Chocolate Church Center for the Arts is a wonderful theater space. The bones of the original church are still there, and it has great acoustics. We were told that on Friday afternoon two hundred school children kids had attended a performance of The Santa Diaries, many of them seeing their first live stage performance. The photo below was taken before Saturday’s matinee. The light board was back up.
The director of the show was Dennis St. Pierre, an Actors Equity and Screen Actors Guild member with 20 years of professional work in the theater, tv and music industry as an actor, singer, director and producer. He is currently the interim Executive Director for the Chocolate Church Performing Arts Center and recently created an Arts Education program that allows for collaboration with local school programs. It was that program that brought all those school kids to see The Santa Diaries.
In the opening scene of the show, cute elves deliver packages to Sandy Hawes who believes he has a calling… to be Santa.
The large cast exemplifies a line in the play…”It’s community theater. Anyone who wants a part, gets a part.” The photo below doesn’t show all the adorable elves who occasionally escaped their wranglers backstage and made an early entrance!
Chocolate Church did something clever to facilitate scene changes. They created three wheeled set pieces: a left and right window and a center piece that was the fireplace in Sandy’s living room (not seen in photo above). Each of these set pieces could be turned around to show something different on the other side. And for the finale (the community theater renovated after a fire) Christmas lights were turned on to show decorations in the actual theater. The audience went, “Awwww.” It was beautiful.

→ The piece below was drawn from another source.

{"formula": "KTlPb2Br6", "sg": "R3", "xc": "r²SCAN shifted to the HSE06 gap + spin-orbit coupling", "refractive index at long wavelengths": 2.14, "electronic permittivity": 4.57, "refractive index at 589 nm": 2.37, "birefringence at long wavelengths": 0.047, "birefringence at 589 nm": 0.073, "onset of direct absorption at 1 per μm [eV]": 2.18}
{"formula": "BaBi2S4", "sg": "Cmcm", "xc": "r²SCAN+rVV10 shifted to the HSE06 gap", "refractive index at long wavelengths": 3.16, "electronic permittivity": 9.99, "refractive index at 589 nm": 3.76, "birefringence at long wavelengths": 0.234, "birefringence at 589 nm": 0.640, "onset of direct absorption at 1 per μm [eV]": 1.69}
{"formula": "K3Pr(PO4)2", "sg": "P21/m", "xc": "r²SCAN shifted to the HSE06 gap", "refractive index at long wavelengths": 1.65, "electronic permittivity": 2.71, "refractive index at 589 nm": 1.66, "birefringence at long wavelengths": 0.010, "birefringence at 589 nm": 0.011, "Abbe number": 67}
{"formula": "SrCa2Sc6O12", "sg": "P-3", "xc": "r²SCAN shifted to the HSE06 gap", "refractive index at long wavelengths": 1.98, "electronic permittivity": 3.91, "refractive index at 589 nm": 2.02, "birefringence at long wavelengths": 0.032, "birefringence at 589 nm": 0.034, "Abbe number": 39}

Before the show on Friday night we walked around the quaint main street of Bath. There was a snowman with a fire in his belly and kids were roasting marshmallows. With lots of adult supervision, of course. The only thing missing was lightly falling snow.
If we had stayed longer we would have attended the free community carol sing at Chocolate Church, a tradition on the last Monday evening before Christmas. And we would have spent more time at the Maritime Museum where the Christmas tree was made out of lobster pots.
At home, on the Chesapeake Bay, we have crab pot Christmas trees .
After three traveling weekends it was lovely to be home and put away my suitcase. Requests for perusal scripts have been coming in from theaters around the country, so it will be interesting to see where The Santa Diaries finds community theater homes in 2019. We already know one production will be in Tennessee.